Here I go. Looking to an ancient sage for answers. Heraclitus, the Greek philosopher, is credited with saying “No man ever steps in the same river twice, for it’s not the same river and he’s not the same man.” In plain English: The world constantly changes and no two situations are exactly the same. Obviously Heraclitus never ran into the Personal Resources test.

Taking a deep look at the Test. The Personal Resources Test seems pretty cut and dried, yet there are some interesting nuances. For example, we may call it the “personal” resources test, but it applies to any owner of 20% or more of the applicant. So if a business or a trust or any other entity owns 20% or more, the test is applicable. It’s tempting to say that the test applies to all guarantors. Yet if you require the guarantee of an owner of less than 20%, the test doesn’t apply to that person.
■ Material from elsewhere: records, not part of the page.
[PBEsol] cubic LiCa2Tl in Fm-3m, No. 225, substitutional magnesium impurity at the thallium site, substituted fraction x = 1/8: energy of substitution = 1.22 eV
[PBE] 4H-SiC, neutral vacant carbon site (site 1 of 2), supercell size: 32 atoms, chemical potential limit: C-rich: formation energy = 4.16 eV
[PBEsol] rhombohedral MgCdTe2 in R3m, No. 160, substitutional zinc impurity at the magnesium site, -2% equibiaxial strain in (0001) ∥ cubic {111}, replacing 1 in every 7: energy of substitution = 0.86 eV
[PBE] rock-salt InN, (001) slab, film 4.7 angstroms in thickness (remark: doubtful: it includes the strain energy of another functional's geometry): γ_surf = 0.66 J/m^2
[PBE] trigonal Al4PBi2Sb in P3m1, No. 156, (11-20) slab, film 6.5 angstroms in thickness: theoretical bandgap energy = 0.33 eV
[PBE] orthorhombic Ti2SiGe in Pmmm, No. 47, neutral vacant titanium site (site 1 of 2), 32-atom supercell: avg. 1NN radial relaxation around the defect (+ outward, − inward) = -0.058 Å, maximum host-atom displacement Δr_max = 0.126 Å
[LDA] KYF2I2 in R3m, Se substituting for I (6-fold site), 1 in 8 (remark: doubtful): net spin magnetic moment per cell = 0.000 μB, largest single-site spin moment (m_max) = 0.000 μB
[PBEsol] cubic LuAu2In in Fm-3m, No. 225, (110) slab, film 4.9 angstroms in thickness: density of states N(E) averaged over approximately E_F ± 0.2 eV = 0.587 states/eV per atom
[HSEsol] tetragonal TiWTe8 in P422, No. 89: theoretical bandgap energy = 0.00 eV
[PBE] monoclinic TlBiSSe in C2/m, No. 12: lowest zone-centre optic mode frequency (negative when imaginary) = 33.73 1/cm
[PET-OMAD-S (machine-learned potential)] rhombohedral Pb5SSe2Te2 in R3m, No. 160: formation energy = -0.46 eV per atom
[PBEsol] orthorhombic Ba2AgSi3 in Fddd, No. 70, substitutional indium impurity at the silicon site (site 2 of 2), substituted fraction x = 1/12: theoretical highest occupied to lowest unoccupied eigenvalue gap = 0.000 eV
[PBEsol] rhombohedral Co3Ge2SeS in R3m, No. 160: density of states N(E) averaged over approximately E_F ± 0.4 eV = 0.608 states/eV per atom
[r²SCAN] cubic Ag2O in Pn-3m, No. 224, (111) slab, film 5.4 angstroms in thickness: E_vac − E_VBM = 5.39 eV
[LAK] HfSnN2Cl2, sheet (remark: doubtful: it includes the strain energy of another functional's geometry): formation energy = -1.21 eV per atom
[TPSS] monoclinic Fe2Ni2B3 in C2/c, No. 15 (remark: doubtful: the average over energy may be far from the value at the Fermi level itself, and can even change the other way): density of states N(E) averaged over approximately E_F ± 0.4 eV = 0.669 states/eV per atom
[PBEsol] CsRbLi4I6 in C2/m (remark: doubtful: it includes the strain energy of another functional's geometry): formation energy = -1.46 eV per atom
[LDA] orthorhombic IrPtGe2 in Pmn21, No. 31: mean atomic volume = 15.4 Å³ per atom
[MACE-MPA-0 (machine-learned potential)] rhombohedral TiTaC2 in R-3m, No. 166: formation energy = -0.80 eV per atom
[HSE06@PBE] monoclinic GeSiO4 in P21, No. 4: theoretical bandgap energy = 5.92 eV
[PBE+D3] wurtzite ZnTe, substitutional gallium impurity at the zinc site, 5.56% Ga doping, +1% biaxial strain in the (0001) plane (remark: doubtful): net spin magnetic moment per cell = 0.258 μB, largest single-site spin moment (m_max) = 0.063 μB
[LDA] Ge8S4TeSe3 in Cm (remark: doubtful: it includes the strain energy of another functional's geometry): energy relative to the composition-weighted average of Ge2SSe and Ge2STe in their Pmn21 forms = 8.022 meV per atom
[PET-OMat-S (machine-learned potential)] hexagonal Ni3Cu3Sn2 in P-6m2, No. 187: bulk modulus = 137 GPa
[rev-vdW-DF2] TiPt2S2Se4 in Cm, sheet, 1 layer (remark: doubtful): CBM depth below vacuum = 5.02 eV
[PBE] rhombohedral Hf2Zr2N3 in R3m, No. 160, substitutional oxygen impurity at the nitrogen site (next to 3 Hf and 3 Zr), -0.8% biaxial strain in the (0001) plane (indexed on the ordered cell), 1 in 12 (remark: doubtful: the average over energy may be far from the value at the Fermi level itself, and can even change the other way): density of states N(E) averaged over approximately E_F ± 0.4 eV = 0.441 states/eV per atom
[PW91] Sc2AlN3 in P-3m1, (10-10) surface, 5.4 Å film (remark: doubtful: it includes the strain energy of another functional's geometry): γ_surf = 2.39 J/m^2
[MACE-MPA-0 (machine-learned potential)] NaCl-type SnSe, neutral tin on the selenium site, supercell size: 32 atoms, chemical potential limit: Se-rich: formation energy = 2.34 eV
[PBE] tetragonal HfZrCN in P4/mmm, No. 123: density of states N(E) averaged over approximately E_F ± 0.4 eV = 0.228 states/eV per atom
[PBE] orthorhombic CuSe2, substitutional sulfur impurity at the selenium site, 6.25% S-doped: density of states N(E) averaged over approximately E_F ± 0.4 eV = 0.490 states/eV per atom
[PBE] cubic ReTe2 in Pa-3, No. 205, (110) slab, film 4.6 angstroms in thickness: workfunction = 4.37 eV
[HSE06@PBE] Pb3O4 in P42/mbc: theoretical maximum bandgap in the neighbourhood of the Fermi energy = 2.021 eV, theoretical highest occupied to lowest unoccupied eigenvalue gap = 2.021 eV; vs measured: band gap 2.14 eV (red lead)
[PET-OMAD-S+D3(BJ) (machine-learned potential)] trigonal Mo2S3Se in P3m1, No. 156, substitutional phosphorus impurity at the sulfur site (site 1 of 3), substituted fraction x = 1/12: energy of substitution = 1.47 eV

The Total Financing Package. It is important to note that liquidity thresholds are based on the size of the “total financing package.” That package is defined as “any SBA loans and any other financing, including loans from any other source, requested by the Applicant business at or about the same time.” To be sure we all know what “about the same time” means, SBA refers us to the SOP. The SOP doesn’t explicitly say it, so we turn back to the rule itself  which says “about the same time” means within 90 days of the date of an application. So, the threshold is based on the amount of financing requested by the applicant at the time of application plus any other financing requested by the applicant within 90 days of the application.

Do we mean the whole enchilada? We aren’t just talking about the amount of SBA financing. We’re talking about the total financing the applicant requested within 90 days of the date of the SBA application. This includes the amount of any third-party loan in a 504 project and the equity contribution. It also includes any other financing the applicant applied for, regardless of whether the other financing was an SBA loan, and regardless of whether the other loan had any relationship to the proposed financing. Here’s an example: Less than 90 days prior to the date of an SBA application, the applicant business applied for a car loan. On the surface, it looks like the car loan should be included in the calculation of total financing package.
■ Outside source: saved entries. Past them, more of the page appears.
{"compound": "Si-doped m-Hf0.5Zr0.5O2 (P21/c), 6.25 cat% Si", "system": "clamped to the polar phase's (001) plane at -2% biaxial strain, in its own lowest orientation, one quasi-random Hf15Zr15Si2O64 cell", "method": "HSE06 on r2SCAN+rVV10 geometries", "remark": "not checked against measurements; the monoclinic phase is strongly distorted", "energy relative to the polar Pca21 film [meV per formula unit]": -61.6}
{"compound": "P21/c ZrO2", "system": "clamped to the polar phase's (111) plane at +3% biaxial strain, in its own lowest orientation", "method": "HSE06 on r2SCAN+rVV10 geometries", "remark": "not checked against measurements", "energy relative to the polar Pca21 film [meV per formula unit]": -51.0}
{"compound": "P42/nmc tetragonal Hf0.5Zr0.5O2 containing 6.25% titanium on the metal sites", "system": "clamped to the polar phase's (001) plane at -1% biaxial strain, in its own lowest orientation, one quasi-random Hf15Zr15Ti2O64 cell", "method": "DFT-r2SCAN", "remark": "the same calculation in r2SCAN+rVV10 missed its lab check; the tetragonal cell has distorted in this method", "energy relative to the polar Pca21 film [meV per formula unit]": 40.4}
{"compound": "non-polar orthorhombic (Pbcn) HfO2 with Ce on 6.25% of the cation sites", "system": "clamped to the polar phase's (001) plane at -1% biaxial strain, in its own lowest orientation, one quasi-random Hf30Ce2O64 cell", "method": "DFT-r2SCAN", "remark": "not checked against measurements", "energy relative to the polar Pca21 film [meV per formula unit]": 16.3}
{"compound": "Mg-doped tetragonal (P42/nmc) Hf0.5Zr0.5O2 with Mg on 3.12% of cation sites and compensating vacancies on 1.56% of O sites", "system": "clamped to the polar phase's (111) plane at -1% biaxial strain, in its own lowest orientation, one quasi-random Zr16Hf15MgO63 cell", "method": "r2SCAN+rVV10", "remark": "this method missed its lab check; the tetragonal cell is distorted, and is tetragonal only on average", "energy relative to the polar Pca21 film [meV per formula unit]": 31.6}
{"compound": "antipolar orthorhombic (Pbca) Hf0.5Zr0.5O2 with Y on 6.25% of the cation sites and compensating vacancies on 1.56% of the O sites", "system": "clamped to the polar phase's (111) plane at -1% biaxial strain, in its own lowest orientation, one quasi-random Hf15Zr15Y2O63 cell", "method": "DFT-r2SCAN", "remark": "not checked against measurements", "energy relative to the polar Pca21 film [meV per formula unit]": -9.8}
{"compound": "HfO2, orthorhombic, space group Pbcn (No. 60)", "system": "clamped to the polar phase's (001) plane at +1% biaxial strain, in its own lowest orientation", "method": "DFT-r2SCAN", "remark": "not checked against measurements", "energy relative to the polar Pca21 film [meV per formula unit]": 60.9}
{"compound": "non-polar orthorhombic (Pbcn) Hf0.5Zr0.5O2 with Ce on 6.25% of the cation sites", "system": "clamped to the polar phase's (001) plane at -3% biaxial strain, in its own lowest orientation, one quasi-random Hf15Zr15Ce2O64 cell", "method": "DFT-r2SCAN", "remark": "not checked against measurements", "energy relative to the polar Pca21 film [meV per formula unit]": -17.7}
{"compound": "Ca-doped tetragonal (P42/nmc) Hf0.5Zr0.5O2 with Ca on 3.12% of cation sites and compensating vacancies on 1.56% of O sites", "system": "clamped to the polar phase's (001) plane at -1% biaxial strain, in its own lowest orientation, one quasi-random Zr16Hf15CaO63 cell", "method": "DFT (LDA)", "remark": "the same calculation in r2SCAN+rVV10 missed its lab check", "energy relative to the polar Pca21 film [meV per formula unit]": 21.3}
{"compound": "monoclinic (P21/c) ZrO2 with Al on 6.25% of the cation sites and compensating vacancies on 1.56% of the O sites", "system": "clamped to the polar phase's (111) plane at +2% biaxial strain, in its own lowest orientation, one quasi-random Zr30Al2O63 cell", "method": "HSE06 on r2SCAN+rVV10 geometries", "remark": "not checked against measurements; the polar phase is strongly distorted", "energy relative to the polar Pca21 film [meV per formula unit]": 10.1}
{"compound": "vacancy-compensated Ga-doped Pca2₁ Hf0.5Zr0.5O2, Ga on 6.25% of cation sites and vacancies on 1.56% of O sites", "system": "clamped to the polar phase's (111) plane at -1% biaxial strain, in its own lowest orientation, one quasi-random Hf15Zr15Ga2O63 cell", "method": "DFT (LDA)", "remark": "not checked against measurements", "energy relative to the polar Pca21 film [meV per formula unit]": 0.0}
{"compound": "vacancy-compensated Y-doped Pca2₁ ZrO2, Y on 6.25% of cation sites and vacancies on 1.56% of O sites", "system": "clamped to the polar phase's (111) plane at 0% biaxial strain, in its own lowest orientation, one quasi-random Zr30Y2O63 cell", "method": "HSE06 on r2SCAN+rVV10 geometries", "remark": "not checked against measurements", "energy relative to the polar Pca21 film [meV per formula unit]": 0.0}
{"compound": "antipolar orthorhombic Pbca HfO2 with a calcium cation fraction of 3.12% and a compensating oxygen-vacancy concentration of 1.56% of O sites", "system": "clamped to the polar phase's (001) plane at -2% biaxial strain, in its own lowest orientation, one quasi-random Hf31CaO63 cell", "method": "HSE06 on r2SCAN+rVV10 geometries", "remark": "not checked against measurements", "energy relative to the polar Pca21 film [meV per formula unit]": -54.4}
{"compound": "P21/c ZrO2 with 3.12% of the cations replaced by Ca, charge-balanced by O vacancies at 1.56% site concentration", "system": "clamped to the polar phase's (001) plane at +2% biaxial strain, in its own lowest orientation, one quasi-random Zr31CaO63 cell", "method": "DFT (LDA)", "remark": "not checked against measurements", "energy relative to the polar Pca21 film [meV per formula unit]": -65.1}
{"compound": "Sc-doped tetragonal (P42/nmc) Hf0.5Zr0.5O2 with Sc on 6.25% of cation sites and compensating vacancies on 1.56% of O sites", "system": "clamped to the polar phase's (111) plane at -1% biaxial strain, in its own lowest orientation, one quasi-random Hf15Zr15Sc2O63 cell", "method": "r2SCAN+rVV10", "remark": "this method missed its lab check", "energy relative to the polar Pca21 film [meV per formula unit]": 28.8}
{"compound": "P42/nmc tetragonal ZrO2 containing 6.25% germanium on the metal sites", "system": "clamped to the polar phase's (001) plane at 0% biaxial strain, in its own lowest orientation, one quasi-random Zr30Ge2O64 cell", "method": "HSE06 on r2SCAN+rVV10 geometries", "remark": "the same calculation in r2SCAN+rVV10 missed its lab check", "energy relative to the polar Pca21 film [meV per formula unit]": -8.3}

Also note that we are just talking about loans applied for by the applicant, which means the small business concern (EPC and OC). But it doesn’t mean loans applied for by the owners of the applicant. So if the owners of the business – but not the business itself – applied for that car loan, it isn’t considered part of the total financing package.

Our recommendation. You might want to include a question in your loan application asking if the applicant business has applied for any other financing within the last 90 days. You will be looking for loans applied for, not just loans approved.
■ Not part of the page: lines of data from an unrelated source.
First-principles data

shorted MIM capacitor with a wurtzite GaN(0001) dielectric and Pt(111) electrodes, 8 cation layers thick, fcc Pt strained to match the film, abrupt interfaces, single domain by LDA on r2SCAN+rVV10 geometries (remark: the same calculation in r2SCAN+rVV10 missed its lab check; includes any change in the interface's bonding) -> change in the electron barrier on polarization switching (pointing away from the electrode minus toward it) -0.06 eV
shorted MIM capacitor with a wurtzite Al0.67Sc0.33N(0001) dielectric and Pt(111) electrodes, 8 cation planes thick, ordered alloy with zigzag chains of the rarer cation, fcc Pt strained to fit the film, abrupt single-domain model, with 2/3 N added for each outermost cation at its top interface, at the top electrode by TASK on r2SCAN+rVV10 geometries (remark: the same calculation in r2SCAN+rVV10 missed its lab check; an electrode reconstructed; includes any change in the interface's bonding) -> change in the electron barrier on polarization switching (pointing away from the electrode minus toward it) 0.11 eV
(001)-oriented polar orthorhombic Hf0.5Zr0.5O2 (space group Pca2_1) between short-circuited titanium-terminated TiN(111) electrodes, 8 cation planes thick, ordered alloy, rock-salt TiN strained to fit the film, abrupt single-domain model, polarization counted from cubic fluorite, with 1/2 N added for each outermost cation at its top interface, at the top electrode by PBEsol on r2SCAN+rVV10 geometries (remark: the same calculation in r2SCAN+rVV10 missed its lab check; a band edge is near the Fermi level in r2SCAN+rVV10, so carriers may spill into the film; includes any change in the interface's bonding) -> change in the electron barrier on polarization switching (pointing away from the electrode minus toward it) 0.68 eV
(001)-oriented polar orthorhombic HfO2 (space group Pca2_1) between short-circuited nitrogen-terminated ZrN(111) electrodes, film thickness 8 cation planes, misfit strain taken up by rock-salt ZrN, sharp interfaces, no domain walls, P measured from cubic fluorite by LDA on r2SCAN+rVV10 geometries (remark: the same calculation in r2SCAN+rVV10 missed its lab check; the electrode is strained by up to 6.9%; an electrode reconstructed; includes any change in the interface's bonding) -> change in the electron barrier on polarization switching (pointing away from the electrode minus toward it) -1.10 eV
zero-bias (short-circuit) wurtzite AlN(0001) capacitor with two MoO2-terminated SrMoO3(001) contacts, 8 cation planes thick, cubic perovskite SrMoO3 strained to fit the film, single domain by PBEsol with a finer k-mesh on r2SCAN+rVV10 geometries (remark: the same calculation in r2SCAN+rVV10 missed its lab check; an electrode reconstructed; an interface reacted; sensitive to spin; includes any change in the interface's bonding) -> change in the electron barrier on polarization switching (pointing away from the electrode minus toward it) 1.19 eV
a shorted capacitor of polar (Pca21) ZrO2 (111) between N-ended VN(111) electrodes, 6 cation planes thick, rock-salt VN strained to fit the film, abrupt single-domain model, polarization counted from cubic fluorite by r2SCAN+rVV10 (remark: this method missed its lab check; the electrode is strained by up to 6.5%; an electrode reconstructed; includes any change in the interface's bonding) -> change in the electron barrier on polarization switching (pointing away from the electrode minus toward it) -0.36 eV, change in the electron barrier on polarization switching (pointing away from the electrode minus toward it, scaled to a thick film) -0.32 eV, effective screening length -0.044 Å
a shorted capacitor of wurtzite Al0.67Sc0.33N (0001) between Ti-ended TiN(111) electrodes, 8 cation planes thick, ordered alloy with zigzag chains of the rarer cation, at +2% biaxial strain, rock-salt TiN strained to fit the film, abrupt single-domain model by PBEsol on r2SCAN+rVV10 geometries (remark: the same calculation in r2SCAN+rVV10 missed its lab check; a band edge may be pinned at the Fermi level; includes any change in the interface's bonding) -> change in the electron barrier on polarization switching (pointing away from the electrode minus toward it) -0.94 eV
short-circuited thin-film capacitor of (001)-oriented P4mm KNbO3 contacted by the LaO planes of two LaNiO3(001) electrodes, ferroelectric thickness 17 cation layers, NbO2 terminal planes, cubic perovskite LaNiO3 contacts strained to match the film, ideally abrupt interfaces, one domain by LDA on r2SCAN+rVV10 geometries (remark: the same calculation in r2SCAN+rVV10 missed its lab check; sensitive to the k-mesh; carriers spilled into the film in r2SCAN+rVV10, so barriers and fields reflect a pinned band edge, not the interface; rough, as the potential in the film isn't linear; includes any change in the interface's bonding) -> change in the electron barrier on polarization switching (pointing away from the electrode minus toward it) 0.05 eV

 Liquid Assets Requirement. What’s in. What’s out. The test requires that liquid assets in excess of certain thresholds be contributed to the financing package:

What’s in: Within the regulations, SBA defines “liquid assets” as being the usual suspects (savings accounts, CDs, stocks, bonds, or other similar assets). Included are the assets of the applicant’s spouse and minor children (yet another regulatory reason to require spousal signature on that personal financial statement).

What’s out: Excluded from this list is Cash Surrender Value of Life Insurance. The new regulations don’t specifically exclude retirement accounts as the old regulations did. However, SBA promises to provide examples of liquid assets in the future, and maybe that issue will be addressed by the future examples. Until then, we wait for examples of liquid assets with great excitement.